WSN to open January
Published 6:10 am Wednesday, October 14, 2015
Come January, W.S. Neal High School students and faculty will start the second semester in the new facility, Escambia County Schools Superintendent John Knott said.
Despite already missing three deadlines, workers are working diligently, and Knott is optimistic the school will be ready to open its doors as planned.
“Right now our plans and goal is to be in the new school beginning second semester,” Knott said. “That’s the goal. But my objective is to make sure that we get a quality job done that’s going to be ready for us to move in. If that means I have to delay it again at some point, which I don’t want to do, then that’s the side I’ll always side on. I want a good job done. I’ve been assured that we will be ready, so I’m looking forward to it.”
The new school will have a lunchroom, which houses a performance stage, that will serve for multipurpose. “We want to get as much use out of our facilities as we can,’ Knott said. “I love the design and think it will be a real benefit. We can do banquets, programs and events in here. It’s a great way to meet all those needs.”
Knott believes that if there is anything else that sets the school apart from others it will be its special needs facilities. “About $70,000 worth of equipment will be used for the school’s special needs’ rooms,” Knott said. “There will be a sensory perception room designed to meet the needs of special students who have sensory perception problems where sensory components is the type of intervention that will help them improve and succeed. Everything will be designed specifically. Next door will be a classroom, full kitchen area, full handicap bathroom and washer and dryer because we want to teach functional skills and life skills to these students to be self sufficient. I’m very passionate about making sure we do all we can to take care of the needs of those who need special care. I think this will provide an opportunity we have never had before.”
The building has one hall designated as the safe hall that can serve as a safe haven during dangerous weather. “There is twelve inch reinforced concrete block walls that go down both hallways,” Knott said. “The doors on the hall are FEMA approved. We have a two door system. The inside door is solid metal. Out of concern for students, the door will be mounted and kept in an open position unless we have drills or there is a need such as a weather lockdown. The outside door will be our regular, everyday door. We will be the only school in Escambia County Ala., that meets all of the new federal and state guidelines for a FEMA rated hurricane shelter.”
As far as camera surveillance goes, Knott says cameras will be stationed throughout the building and grounds. “Every classroom will have camera systems in them,” Knott said.”Every area will be able to be under surveillance and that’s a great thing,” Knott said.
Over 100 students participate in band activities. The new band room will be state-of-the-art and be able to hold the band’s big numbers. “The ceiling is 18 feet high,” Knott said. “There will be a big screen television to be used to replay videos of performances and Smartboard technology will be installed as well.
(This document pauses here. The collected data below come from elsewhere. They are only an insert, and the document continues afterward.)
formula  symmetry  measured  method  bulk modulus [GPa]
cubic HgF₂ (mercuric fluoride)  Fm3̄m, No. 225  bulk modulus 94.4 GPa (powder, high-pressure X-ray diffraction)  LDA  119
cubic Co (cobalt)  Fm3̄m, No. 225  bulk modulus 182 GPa (300 K)  PBEsol  242
Al3PAs2  I-4m2  -  PBE  72
hexagonal NaCl (sodium chloride)  P6₃/mmc, No. 194  NaCl (halite, Fm-3m): bulk modulus 24.7 GPa (298 K, adiabatic, Voigt-Reuss-Hill average)  PBEsol  20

First-principles data

Pb2SiGe3 in P3m1; PET-OMat-S (machine-learned potential); volume: 29.4 Å3/atom
trigonal Mg2HgSeTe2 in P3m1; PBEsol; ρ: 5.160 g/cm3; average nearest-neighbor distance: 2.691 Å; unit-cell parameter a: 4.473 Å; c: 10.84 Å; average distance from the Mg site to its 4 nearest neighbors: 2.704 Å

First-principles data

Within HSE06, Mn at an interstitial site (Mn_i) in Si (charge 0, spin 3/2, about C3v symmetry, nucleus: Si with 4 Si at 2.34 to 2.42 Å and 1 Mn at 2.43 Å, 2.43 Å from the atom with the most spin, mean of 3 alike) is found to have a spin density integrated over the atom's Voronoi cell of 0.023 electrons, a l = 0 projected spin population in the atom's PAW sphere of -0.008 electrons, a local p-channel spin population (PAW-sphere projection) of 0.014 electrons and a d-projected spin magnetization within the atom's PAW sphere of -0.002 electrons.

Computed values

amorphous La–Ti–Zr–Hf–O (17.8 at.% La, 8.3 at.% Ti, 5.8 at.% Zr, 4.4 at.% Hf and 63.7 at.% O)
functional: r2SCAN+rVV10
remark: a learned potential made the glass
density: 6.08 g/cm³

amorphous Zn50Mg29Ge16Sn5 oxide
functional: r2SCAN+rVV10
remark: a learned potential made the glass
density: 4.707 g/cm³
Young's modulus: 92.323 GPa
mean coordination of the cations: 4.407
mean bond length: 1.968 Å
formation energy: -1.973 eV/atom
Computed values

| Formula | Space group | Case | Method | Computed Eg [eV] |
|---|---|---|---|---|
| orthorhombic SrBiAs(001) surface | Cmcm | 8.7 Å thick film | HSE12 | 0.00 |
DFT results

| Formula | Case | Theory | Remark | Relative enthalpy ΔH vs. the R-3m polymorph [meV/atom] |
|---|---|---|---|---|
| 1T-titanium(IV) selenide | P = 4 GPa, initial space group P-3c1 | DFT (LDA) | doubtful: it includes the strain energy of another functional's geometry | -83.83 |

Simulation summary

compound & space group & functional & remark & ΔE$_f$ [eV per atom] & lab value \\
\hline
ReMoTe$_4$ & Cm, #8 & r²SCAN+rVV10 & doubtful: it includes the strain energy of another functional's geometry & -0.06 & - \\
Mg$_2$H$_2$SiO$_5$ & Imm2, #44 & TPSS & doubtful: it includes the strain energy of another functional's geometry & -2.28 & - \\
SnO & Pmn2$_1$, #31 & r2SCAN & doubtful: it includes the strain energy of another functional's geometry & -1.33 & SnO (P4/nmm): formation enthalpy = -280.7 kJ/mol (298 K) \\
HfSi$_3$C$_2$Ge$_2$ & P3m1, #156 & PBE & doubtful: it includes the strain energy of another functional's geometry & 0.16 & - \\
DFT results

Compound	Symmetry	Functional	Result
Na2HgMnBr6	R3	r2SCAN+U+rVV10	distance to the next valence band of its spin 0.18 eV
MoSrN3	P1	DFT (r2SCAN)	nearest neighbours (N–N) 1.41 Å; nearest neighbours (Mo–N) 1.76 Å; nearest neighbours (Sr–N) 2.58 Å
(NH4)2C4N12	C2/m	r2SCAN+rVV10	volume 9.6 Å³ per atom
AlCo2Ge	P4/mmm	DFT (r2SCAN)	energy of formation -0.26 eV per atom
Pt6LaB2	P6/mmm	DFT (r2SCAN)	interband ε2 (0.5 eV) 35; interband ε2 (0.75 eV) 24; interband ε2 (1 eV) 16; interband ε2 (1.25 eV) 13; interband ε2 (1.5 eV) 17; interband ε2 (2 eV) 17
AgRh2Mg3	P4/mmm	DFT (r2SCAN)	states at the Fermi level 0.30 per eV per atom
Ir2La3Ge4	C2/m	DFT (r2SCAN)	resistivity times mean free path along worst axis 42.3 ×10⁻¹⁶ Ω m²
ordered Zr0.25Ti0.75Se2	R-3m	r2SCAN+rVV10	nearest neighbours (Ti–Se) 2.56 Å; nearest neighbours (Zr–Se) 2.66 Å
Ir3ZrSc2	Cmmm	DFT (r2SCAN)	nearest neighbours (Sc–Ir) 2.80 Å; nearest neighbours (Zr–Ir) 2.80 Å
RhAg2TlF6	R-3	DFT (r2SCAN)	calculated least direct gap with spin-orbit coupling 2.08 eV
Mn2Au6Zn	P42/mnm	DFT (r2SCAN)	net moment 0.98 μB per atom
Ga2Zn2LaCa2	R-3m	DFT (r2SCAN)	electrons per atom (filled shells, La 5d) 2.4; band centre from the Fermi level (filled shells, La 5d) -2.02 eV; electrons per atom (filled shells, La 4f) 0.1; band centre from the Fermi level (filled shells, La 4f) -1.36 eV; electrons per atom (filled shells, Zn 3d) 9.9; band centre from the Fermi level (filled shells, Zn 3d) -7.40 eV
ZnGaAlTeSe3	P1	r2SCAN+rVV10	energy above hull 29 meV/atom; cohesive energy 3.49 eV/atom; density 4.92 g/cm³; formation energy with spin-orbit coupling -0.757 eV/atom
MnMg30BiO32	P4/mmm	r2SCAN+U	electrons per atom (filled shells, O 2p) 5.5; band centre from the valence band top (filled shells, O 2p) -6.81 eV
C14H6N2O4	P-1	r2SCAN+rVV10	electron mass (at 4° from [110]) 0.95 m_e; electron mass (at 7° from [1−10]) 1.5 m_e; electron mass (at 2° from the normal to the ab plane) 15 m_e
DyRhIn5	P4/mmm	DFT (r2SCAN)	electrons per atom (filled shells, In 5p) 2.0; band centre from the Fermi level (filled shells, In 5p) -3.41 eV
MnRh2Pt	P4/mmm	DFT (r2SCAN)	interband ε2 (0.5 eV) 186; interband ε2 (0.75 eV) 102; interband ε2 (1 eV) 69; interband ε2 (1.25 eV) 48; interband ε2 (1.5 eV) 37; interband ε2 (2 eV) 26
C12H13BrO3	P21	r2SCAN+rVV10	elastic constant (C46) 3.5 GPa
Hf4CuAg	P4/mmm	DFT (r2SCAN)	permittivity at 633 nm (ε1) 2.7; permittivity at 633 nm (ε2) 19
Mg2PSe	Cmmm	hybrid DFT (HSE06)	calculated least direct gap 1.96 eV; calculated band gap with spin-orbit coupling 1.93 eV
Na2Cd(SeO4)2·2H2O	P21/c	r2SCAN shifted to the HSE06 gap	refractive index at long wavelengths 1.65; electronic permittivity 2.72; refractive index at 589 nm 1.67; birefringence at long wavelengths 0.027; birefringence at 589 nm 0.027; Abbe number 52
MgZn2Se3	Cc	DFT (r2SCAN)	electron mass (at 13° from the normal to the ab plane) 0.16 m_e; electron mass (at 13° from a) 0.17 m_e; electron mass (along b) 0.17 m_e
Sn2Ga3FeSc3	P-62m	DFT (r2SCAN)	largest spin moment within a sphere 1.45 μB
KGa(CO3)2	R-3	DFT (r2SCAN)	quadrupole coupling size (O) 8.13 MHz; highest NQR line (O) 2.16 MHz
Pt4Pd3Mg2	C2/m	DFT (r2SCAN)	reflectance (450 nm) 61 %; reflectance (550 nm) 64 %; reflectance (633 nm) 66 %; reflectance (650 nm) 66 %
NpKTe2	R-3m	r2SCAN+rVV10 shifted to the HSE06 gap	refractive index at 589 nm (across c) 3.40; refractive index at 589 nm (along c) 2.52
AuCr2V3	P4/mmm	DFT (r2SCAN)	net moment 0.27 μB per atom
Cu3BiO6	Cmmm	DFT (r2SCAN)	bulk modulus 164 GPa
AcN2O6Br	C2/c	DFT (r2SCAN)	electron mass (along b) 8.2 m_e; electron mass (at 10° from [10−1]) 16 m_e; electron mass (at 9° from [101]) 32 m_e
YCeSeS	R3m	DFT (r2SCAN)	interband ε2 (0.5 eV) 67; interband ε2 (0.75 eV) 44; interband ε2 (1 eV) 30; interband ε2 (1.25 eV) 15; interband ε2 (1.5 eV) 9.9; interband ε2 (2 eV) 5.2
ZnAgCuSc	F-43m	DFT (r2SCAN)	energy of formation -0.20 eV per atom
HfVN	P4/nmm	DFT (r2SCAN)	bulk modulus 247 GPa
trigonal Cu4MnTe4 (space group #164) by r²SCAN -> crystallographic density Dx 6.59 g/cm³, formation energy with respect to competing phases 60 meV/atom, cohesion energy 3.24 eV/atom, D(EF) 0.38 per eV per atom
tetragonal ZrCo2B2 (space group #139) by r²SCAN -> crystallographic density Dx 7.51 g/cm³, formation energy with respect to competing phases 27 meV/atom, cohesion energy 6.09 eV/atom, D(EF) 0.34 per eV per atom
trigonal LiMg3Rh2 (space group #164) by r²SCAN -> crystallographic density Dx 5.11 g/cm³, formation energy with respect to competing phases 22 meV/atom, cohesion energy 3.33 eV/atom, D(EF) 0.32 per eV per atom
triclinic Zn7IrO4(O2)6 (space group #1) by r²SCAN -> crystallographic density Dx 6.36 g/cm³, cohesion energy 3.43 eV/atom
rhombohedral ScTiN2 (space group #166) by PBEsol -> crystallographic density Dx 4.98 g/cm³, formation energy with respect to competing phases -6 meV/atom, D(EF) 0.32 per eV per atom
trigonal CaHf2OsIr2 (space group #164) by r²SCAN -> crystallographic density Dx 15.20 g/cm³, cohesion energy 6.83 eV/atom, D(EF) 0.285 per eV per atom
La3Ga5HfO14 (space group P321) by r²SCAN -> crystallographic density Dx 6.30 g/cm³, formation energy with respect to competing phases 2 meV/atom, cohesion energy 6.02 eV/atom
rhombohedral NdThCo4 (space group #160) by r²SCAN -> crystallographic density Dx 10.39 g/cm³, formation energy with respect to competing phases 92 meV/atom, D(EF) 0.52 per eV per atom
tetragonal VFe6Ge (space group #123) by r²SCAN -> crystallographic density Dx 8.06 g/cm³, formation energy with respect to competing phases 29 meV/atom, cohesion energy 4.65 eV/atom, D(EF) 0.39 per eV per atom
Zr2CTe (space group P63/mmc) by r²SCAN -> crystallographic density Dx 7.33 g/cm³, formation energy with respect to competing phases -29 meV/atom, cohesion energy 6.37 eV/atom, D(EF) 0.21 per eV per atom
orthorhombic Pt3Si by PBEsol -> crystallographic density Dx 17.44 g/cm³, formation energy with respect to competing phases 35 meV/atom, D(EF) 0.18 per eV per atom; vs expt.: density = 17.19 g/cm³ (β, CFe3 type)
trigonal Fe4AlGe (space group #156) by r²SCAN -> crystallographic density Dx 7.28 g/cm³, formation energy with respect to competing phases 100 meV/atom, cohesion energy 4.40 eV/atom, D(EF) 0.84 per eV per atom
Computed values

Compound & Symmetry & System & lab value & Functional & Remark & Result \\
\hline
SnPtS$_2$Se$_2$ & - & free-standing 2D crystal & - & r2SCAN & doubtful & ionisation energy 5.7 eV \\
triclinic AgC$_2$N$_2$H$_4$S & #2 & neutral H-site vacancy (site 1 of 4), 60-atom cell & - & HSE06 & - & calculated widest DOS gap near the Fermi level E$_F$ 2.624 eV; calculated gap between the highest occupied and lowest unoccupied levels 1.667 eV; net spin magnetisation per cell 1 μ_B; maximum site-projected spin moment 0.267 μ_B \\
orthorhombic BaVO$_3$Cl & #62 & F dopant on an O site (2-fold site), 1 in 24 & - & r²SCAN+D3(BJ)-ATM & - & net spin magnetisation per cell 1 μ_B; maximum site-projected spin moment 0.784 μ_B \\
tetragonal TaRhNiZn & #119 & Ti dopant on a Ta site, 1 in 8 & - & HISS & doubtful: the average over energy may be far from the value at the Fermi level itself, and can even change the other way & N(E) within ~0.4 eV of E$_F$ 0.166 states/eV per atom \\
InSbTe3 & Pnma & sheet, 1 layer & - & r²SCAN+D3(BJ) & - & ionisation energy 5.0 eV \\
hexagonal PtPd & #187 & (11$\bar{2}$0)-oriented surface, 12.2 Å film & - & PBEsol & - & specific surface energy 2.1 J/m^2 \\
As2Se3 & C2/m & - & a = 13.37, b = 3.73, c = 9.31 Å (powder, diffraction, on the paper's own axes) & r²SCAN+rVV10 & - & unit cell dimension a 13.69 Å; cell parameter along the b axis 3.735 Å; lattice parameter c 9.491 Å \\
double perovskite Ba$_2$NiOsO$_6$ & - & - & ordered moment 2.13 μB (for Ni, 5 K, neutron powder diffraction in 45 kOe) & MS1 & - & N(E) within ~0.4 eV of E$_F$ 0.358 states/eV per atom; near-E$_F$ spin polarization 92.53 %; maximum site-projected spin moment 1.740 μ_B \\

First-principles data

HSE06 gives a Si dangling bond (backed by two Si and one O) near the interface of SiO2 on Si(001) under 1.5% biaxial tension (0.8 Å on the silicon side of interface no. 2) (remark: one site in one model; this method missed its lab check) a one third of the trace of the 29Si hyperfine tensor A, atom with the most spin, charge state 0 of -480.4 MHz.

HSE06 gives interstitial hydrogen near the interface of SiO₂ with Si₀.₇₅Ge₀.₂₅(001) pseudomorphically strained to Si (3.9 Å from interface 2 inside Si₀.₇₅Ge₀.₂₅, charge-dependent bonding: 2 Si at +1, 1 Si at -1) (remark: one site in one model; this method missed its lab check) a one third of the trace of the 29Si hyperfine tensor A, atom with the most spin, charge state 0 of -131.9 MHz.

HSE06 gives a Si dangling bond (backed by two Si and one O) with B in place of the Si near the interface of HfO2/SiO2 on Si(001) (top interface SiO₂/Si(001), no. 1, 0.6 Å on the Si side) (remark: one site in one model; its depth differs with its charge; this method missed its lab check) a one third of the trace of the 29Si hyperfine tensor A, atom with the most spin, charge state +1 of -214.5 MHz.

There are rooms built all over that are either practice rooms or for flag core stuff or majorette uniforms, etc. The band will have all they need, even a washer and dryer.”
Parking will be available on the south end front, faculty will be able to park on the side, and once Phase two demolition finishes, more room will be available as well. “We’ll still utilize the front parking lot in front of the current school,” Knott said. “We know our parking availability will double from what we than have had in the past. And that’s a good thing.”
From the school’s HVAC system, to Smartboard technology in every classroom, to the upgraded media center, to wireless network capabilities throughout the building, the East Brewton community has a lot to look forward to in it’s new school.
Knott said that although the move will be an exciting step, it wouldn’t be an easy transition.
“If we do make our deadline and Phase two starts with the demolition we know there is still going to be some inconveniences and some things to work around. We are already preparing for that. It won’t be perfect but hopefully by the time we get to the beginning of next school year we hope to have Phase two taking care of.”